WILLEMSTAD – The local environmental organization SMOC has recently sent a letter to the Minister of Kingdom Affairs, Ronald Plasterk on the situation with the oil refinery. The SMOC has been working now for years to try to find a solution to the pollution problem that has been doing a lot of harm to the people of Curaçao, especially those who live in the shadows of the refinery.
“Firstly, we wish you, once again, welcome to the beautiful Curaçao. The country known for sun, sea, beach, coral, beautiful people and… the refinery (Isla). We have it from the media that your visit to Curacao this time is in the sign of respecting children and your concerns about this. This issue touches on the objectives of the SMOC Foundation and we ask your attention for the following.
The black emissions, discharges and history of Isla are well known to you, the effects also. But now we highlighted in particular the many children who, coughing and spluttering, have to live and go to school under those black clouds. You know that it is contrary to the Universal Declaration of Human Rights (Art. 25) and the International Convention on the Rights of the Child (Art. 24 and 29). It is therefore no wonder that a few years back the unlawful conduct of the Isla was determined by the Curacao court, this in reference to human rights treaties.
UNICEF recently published a research on the state of affairs with regards to children in Curacao. The impact of the Isla is totally ignored by the UNICEF researchers to the amazement of the SMOC. In the report, there is not one word devoted to this situation. That is strange, because a survey of the Public Health Service from 2007 points out that residents prefer to move away from the shadow of the Isla due to the refinery itself. Unfortunately. The financial means of many of these residents do not allow this. It is precisely for this reason that the residents are socio-economically caught in the smoke of the Isla and students try to develop themselves in the stench of it.

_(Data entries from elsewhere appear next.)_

{"formula": "ZnTe(110) surface", "case": "8.7 Å film", "observed": "ionisation energy 5.76 eV ((110) face)", "xc": "DFT (PBE)", "ionization potential [eV]": 5.23}
{"formula": "BiSb3Se4Te2", "case": "2D sheet", "xc": "HSE06 hybrid DFT", "theoretical widest gap near the Fermi level [eV]": 1.305, "theoretical gap between filled and empty levels [eV]": 1.305}
{"formula": "SiGe2N4(010) surface", "sg": "P21/m, #11", "case": "6.0 Å film", "xc": "PET-OMat-S+D3(BJ) (machine-learned potential)", "surface energy [J/m2]": 2.41}
{"formula": "beta-Y2Si2O7", "sg": "C2/m", "case": "(110) surface, 10.8 Å film", "xc": "DFT-LDA", "remark": "doubtful: it includes the strain energy of another functional's geometry", "surface energy [J/m2]": 1.28}
{"formula": "AlH3(11-20) surface", "sg": "R-3c, #167", "case": "11.2 Å film", "xc": "PBE+D3", "remark": "doubtful: it includes the strain energy of another functional's geometry", "surface energy [J/m2]": 0.74}
{"formula": "Li2AgF6", "sg": "P42/mnm", "xc": "DFT (PBEsol)", "remark": "doubtful", "density of states within about 0.4 eV of the Fermi level [states/eV per atom]": 0.356}
{"formula": "FePt(11-20) surface", "sg": "R-3m, #166", "case": "5.4 Å film", "xc": "DFT (PBEsol)", "magnetic moment [μB/atom]": 1.68}
{"formula": "SbVSe4", "sg": "Imma, #74", "xc": "SevenNet-l3i5 (machine-learned potential)", "bulk modulus [GPa]": 31}
{"formula": "InGa3C3", "sg": "P-6m2, #187", "xc": "PET-OMat-S (machine-learned potential)", "remark": "without LO-TO splitting", "highest zone-center phonon [cm-1]": 608}
{"formula": "BN", "sg": "F-43m", "observed": "volume 5.91 Å³/atom (diffraction)", "xc": "DFT (PBEsol)", "volume [Å³/atom]": 5.9}
{"formula": "TiW", "sg": "Cmmm", "case": "(100) surface, 4.7 Å film", "xc": "DFT (PBE)", "density of states within about 0.2 eV of the Fermi level [states/eV per atom]": 1.027}
{"formula": "HfZrO4", "sg": "I41/a", "xc": "DFT (PBEsol)", "density [g/cm³]": 8.380, "mean distance to the nearest neighbour [Å]": 2.064, "lattice constant a [Å]": 5.057, "lattice constant c [Å]": 10.34, "mean distance from Zr to its 4 nearest neighbours [Å]": 2.073}
{"formula": "Zn6S5Se", "sg": "Cm, #8", "case": "P dopant on a S site (P_S) (site 1 of 5), 1 in 10", "xc": "r2SCAN+D4", "remark": "doubtful", "net spin moment of the cell [μB]": 0.226, "largest spin moment on one atom [μB]": 0.047}
{"formula": "ordered CdS0.5Se0.5(11-20) surface", "sg": "R-3m, #166", "case": "7.9 Å film", "xc": "DFT (PBEsol)", "theoretical band gap [eV]": 0.21}
{"formula": "TaWCo4", "sg": "P-6m2, #187", "xc": "DFT (PBEsol)", "formation energy [eV/atom]": -0.15}
{"formula": "LaYO3(11-20) surface", "sg": "P-3m1, #164", "case": "5.6 Å film", "xc": "HSE06 hybrid DFT", "remark": "doubtful: the cell's symmetry or starting geometry may have kept it from a lower structure", "theoretical band gap [eV]": 3.44}
{"formula": "chalcopyrite ZnGeP2", "sg": "I-42d", "case": "(110) surface, 5.8 Å film", "observed": "bulk ZnGeP2 (chalcopyrite, I-42d): band gap 2.2 eV (298 K)", "xc": "HSE06@PBE", "theoretical band gap [eV]": 0.91}
{"formula": "ferroelectric LiTaO3(11-20) surface", "case": "7.7 Å film", "xc": "DFT (PBEsol)", "surface energy [J/m2]": 1.45}
{"formula": "BeCdHgSe3", "sg": "P3m1", "case": "(11-20) surface, 6.1 Å film", "xc": "HSE06 hybrid DFT", "ionization potential [eV]": 6.25}
{"formula": "InSbSTe2", "sg": "R3m, #160", "case": "2D sheet, 1 layer", "xc": "PBE+D3(BJ)", "cleavage energy [J/m2]": 0.39}
{"formula": "HfZr", "sg": "P-6m2", "xc": "DFT (PBEsol)", "density of states within about 0.4 eV of the Fermi level [states/eV per atom]": 0.979}
{"formula": "WTe2", "sg": "R3m, #160", "case": "2D sheet, 3 layers", "xc": "rVV10", "remark": "doubtful", "ionization potential [eV]": 4.84}
{"formula": "In2AlN3", "sg": "Cm, #8", "xc": "r2SCAN+D3(BJ)-ATM", "volume [Å³/atom]": 13.6}
{"formula": "In2CTe", "sg": "R3m, #160", "case": "neutral In-on-Te antisite defect (In_Te), under -1% of biaxial strain in the (0001) plane (on the ordered crystal's own axes), 28-atom cell, from the pure elements", "xc": "SevenNet-0 (machine-learned potential)", "formation energy [eV]": 0.76}
{"formula": "GeSb2Se4(10-11) surface", "sg": "R-3m, #166", "case": "3.5 Å film", "xc": "r2SCAN meta-GGA", "density of states within about 0.2 eV of the Fermi level [states/eV per atom]": 0.359}
{"formula": "LaScO3", "sg": "C2/m, #12", "xc": "MACE-MPA-0+D3(BJ) (machine-learned potential)", "formation energy [eV/atom]": -3.65}
{"formula": "Hf2TiC3(010) surface", "sg": "Immm, #71", "case": "6.8 Å film", "xc": "WC", "density of states within about 0.2 eV of the Fermi level [states/eV per atom]": 0.168}
{"formula": "NiClI", "sg": "R3m, #160", "xc": "revPBE", "magnetic moment [μB/atom]": 0.67}
{"formula": "Ni2GaSb(100) surface", "sg": "Pmn21, #31", "case": "5.5 Å film", "xc": "DFT (PBEsol)", "mean distance to the nearest neighbour [Å]": 2.398, "distance between the film's outermost nuclei [Å]": 4.071, "shortest distance between two atoms [Å]": 2.352}
{"formula": "Ta2WMo2", "sg": "Cm", "xc": "EAM (force field)", "remark": "without LO-TO splitting", "highest zone-center phonon [cm-1]": 246}
{"formula": "SrFI", "sg": "P4/nmm", "xc": "PBE+D3(BJ)", "lowest optical phonon at the zone centre (negative if imaginary) [cm⁻¹]": 61.58}
{"formula": "PbSn", "sg": "R-3m", "case": "Ag substituting for Pb, 1 in 16", "xc": "PET-OMat-S (machine-learned potential)", "substitution energy [eV]": -0.04}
Computed values

Compound & Space group & System & Functional & Remark & Result & experiment \\
\hline
orthorhombic La₂BaO₄ & Cmcm, no. 63 & P-on-O substitution (next to 2 Ba and 2 La), 6.25% P & HISS & - & computed energy gap between occupied and unoccupied states 1.695 eV; net spin magnetisation per cell 1 Bohr magnetons; largest atomic spin magnetic moment 0.627 Bohr magnetons & - \\
Pt₃SnS₈ & - & 2D form & vdW-DF-cx & - & valence band maximum below the vacuum level 6.23 eV & - \\
(112̄0)-oriented rhombohedral Ti₂Zr₂CN₃ surface & R3m, no. 160 & 7.8 Å film & MGGAC & - & work function φ 2.83 eV & - \\
tetragonal Cu₂MgSbS₄ & I4̄2m, no. 121 & - & r2SCAN+SOC & - & DOS near E_F (about ±0.4 eV) 0.311 states/eV per atom & - \\
(112̄0)-oriented rhombohedral Al₃In₂P₄Sb surface & R3m, no. 160 & 4.1 Å film & TASK & - & valence band maximum below the vacuum level 5.89 eV & - \\
(010)-oriented triclinic Sn₃CuAu surface & P1̄, no. 2 & 13.8 Å film & HSE06 & doubtful: it includes the strain energy of another functional's geometry & surface formation energy 0.38 J/m² & - \\
monoclinic lithium superoxide & P2₁/c, no. 14 & neutral O monovacancy (4-fold site), 24-atom cell, O-rich & LDA & doubtful: it includes the strain energy of another functional's geometry & E_form 1.77 eV & - \\
(010)-oriented monoclinic ZnMg₃Ca surface & P2₁/m, no. 11 & 8.5 Å film & HSE06 & - & work function φ 3.35 eV & - \\
trigonal GaCu₄Pd₇ & P3̄m1, no. 164 & - & PET-OMAD-S (machine-learned potential) & - & polycrystalline shear modulus in the Voigt-Reuss-Hill approximation 33.85 GPa; VRH-averaged elastic modulus E 95.32 GPa; elastic tensor component C11 273.0 GPa; elastic tensor component C12 146.1 GPa; elastic tensor component C13 99.92 GPa; elastic tensor component C33 319.5 GPa & - \\
(110)-oriented tetragonal Zn₄Au₅Ge surface & P4/mmm, no. 123 & 6.8 Å film & PBEsol & - & mean distance to the closest neighbouring atom 2.694 Å; film thickness measured between the outermost atomic centers 4.843 Å; shortest interatomic distance d_min 2.611 Å & - \\
orthorhombic Pt₂GeBi & Pbcm, no. 57 & - & HSE12 & - & computed band gap 0.00 eV & - \\
tetragonal InAgGeS₄ & I4̄, no. 82 & Sn-on-In substitution, 1 in 5 & HSE06 & - & computed largest eigenvalue gap in the neighborhood of the Fermi level 1.262 eV; computed energy gap between occupied and unoccupied states 0.487 eV; net spin magnetisation per cell 1 Bohr magnetons; largest atomic spin magnetic moment 0.179 Bohr magnetons & - \\
rhombohedral Zr₃CN & R3m, no. 160 & Hf-on-Zr substitution (next to 3 N), 1 in 21 & HSE06 & - & DOS near E_F (about ±0.4 eV) 0.428 states/eV per atom & - \\
monoclinic In₂Sc₃Se₆ & C2/m, no. 12 & - & r²SCAN & - & cell volume per atom 25.7 Å^3/atom & - \\
Ca2PdPt5Al4 & Cmmm & - & PBEsol & - & cell volume per atom 17.4 Å^3/atom & - \\
rhombohedral Hf₅S₈ & R3̄m, no. 166 & N-on-S substitution (3-fold site), 1 in 16 & r2SCAN-L & - & DOS near E_F (about ±0.4 eV) 0.292 states/eV per atom & - \\
AlGaGe2Se2 & P2/m & - & PBEsol+D3(BJ) & - & average electron effective mass 0.10 m_e & - \\
Ir₈Ru & - & (110) thin film, about 12 Å thick ({100} on the underlying cubic axes) & HISS & - & work function φ 5.83 eV & - \\
(101̄0)-oriented hexagonal ReTaSi surface & P6̄2m, no. 189 & 5.9 Å film & HSE06 & - & computed band gap 0.00 eV & bulk ReTaSi (Ima2): band gap = 0 eV (a metal, no gap) \\
monoclinic Mo₃TaS₄Se₄ & Pm, no. 6 & 2D form, 1 layer & rVV10 & - & ΔE_f -0.72 eV/atom & - \\
cubic Au₄GeSb₃ & Pm3̄m, no. 221 & Ni-on-Au substitution (next to 6 Sb), 1 in 16 & HSE06 & - & DOS near E_F (about ±0.4 eV) 0.354 states/eV per atom & - \\
Ca2AgIn & Pmma & (110) surface, 9.1 Å film & r²SCAN & - & computed band gap 0.00 eV & - \\
(112̄0)-oriented trigonal GaRbSbH surface & P3m1, no. 156 & 4.4 Å film & LDA & - & valence band maximum below the vacuum level 3.81 eV & - \\
damiaoite (In₂Pt) & - & Pd-on-In substitution, 1 in 16 & PBEsol & doubtful & energy of substitution 0.56 eV & - \\
trigonal Pd₂SrBaP₂ & P3̄m1, no. 164 & Se-on-P substitution, 1 in 8 & BEEF-vdW & - & DOS near E_F (about ±0.4 eV) 0.528 states/eV per atom & - \\
CaCu2Al & R3m & (11-20) surface, 6.3 Å film & r²SCAN & - & mean distance to the closest neighbouring atom 2.557 Å; film thickness measured between the outermost atomic centers 4.270 Å; shortest interatomic distance d_min 2.397 Å & - \\
trigonal Fe₂HfBa₃O₉ & P3̄m1, no. 164 & - & r²SCAN & - & largest atomic spin magnetic moment 3.468 Bohr magnetons & - \\
Mg2LaZn2 & I4/mmm & (100) surface, 8.6 Å film & r²SCAN & - & mean distance to the closest neighbouring atom 2.730 Å; film thickness measured between the outermost atomic centers 6.430 Å; shortest interatomic distance d_min 2.489 Å & - \\
YPt2Al3 & P6/mmm & Cd substituting for Al, 1 in 18 & r²SCAN & - & a-axis length 5.384 Å; c-axis length 4.197 Å; average nearest-neighbor distance at the 8-coordinate dopant site 2.736 Å; ΔV_atom/V_atom 0.939 % & - \\
(112̄0)-oriented hexagonal ordered Ba₀.₅Ca₀.₅S surface & P6₃/mmc, no. 194 & 4.2 Å film & r2SCAN+rVV10+SOC & - & valence band maximum below the vacuum level 4.21 eV & - \\
hexagonal Ba₃As₂P & P6̄2m, no. 189 & neutral interstitial H atom, 36-atom cell, from the pure elements & HSE06 & doubtful: it includes the strain energy of another functional's geometry & E_form 0.78 eV & - \\
(110)-oriented tetragonal Ir₂Sc₃Mg surface & P4/mmm, no. 123 & 8.8 Å film & HSEsol+SOC & doubtful & DOS near E_F (about ±0.2 eV) 0.672 states/eV per atom & - \\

The Isla problem is, according to SMOC, a Kingdom affairs. It is therefore on your plate, especially since the Curaçao government has not been doing anything to solve this problem for about this for thirty years. The Curaçao government is now saying they will pay attention to the future of the Isla. We welcome this, but it takes nothing away from our findings that there is no attention to the current dire situation. Even a functioning enforcement system does not exist after all these years, which is contrary to what you have informed the Dutch Lower House. We ask you to pay attention to these flagrant violations of human and thus children’s rights during your stay in Curacao.”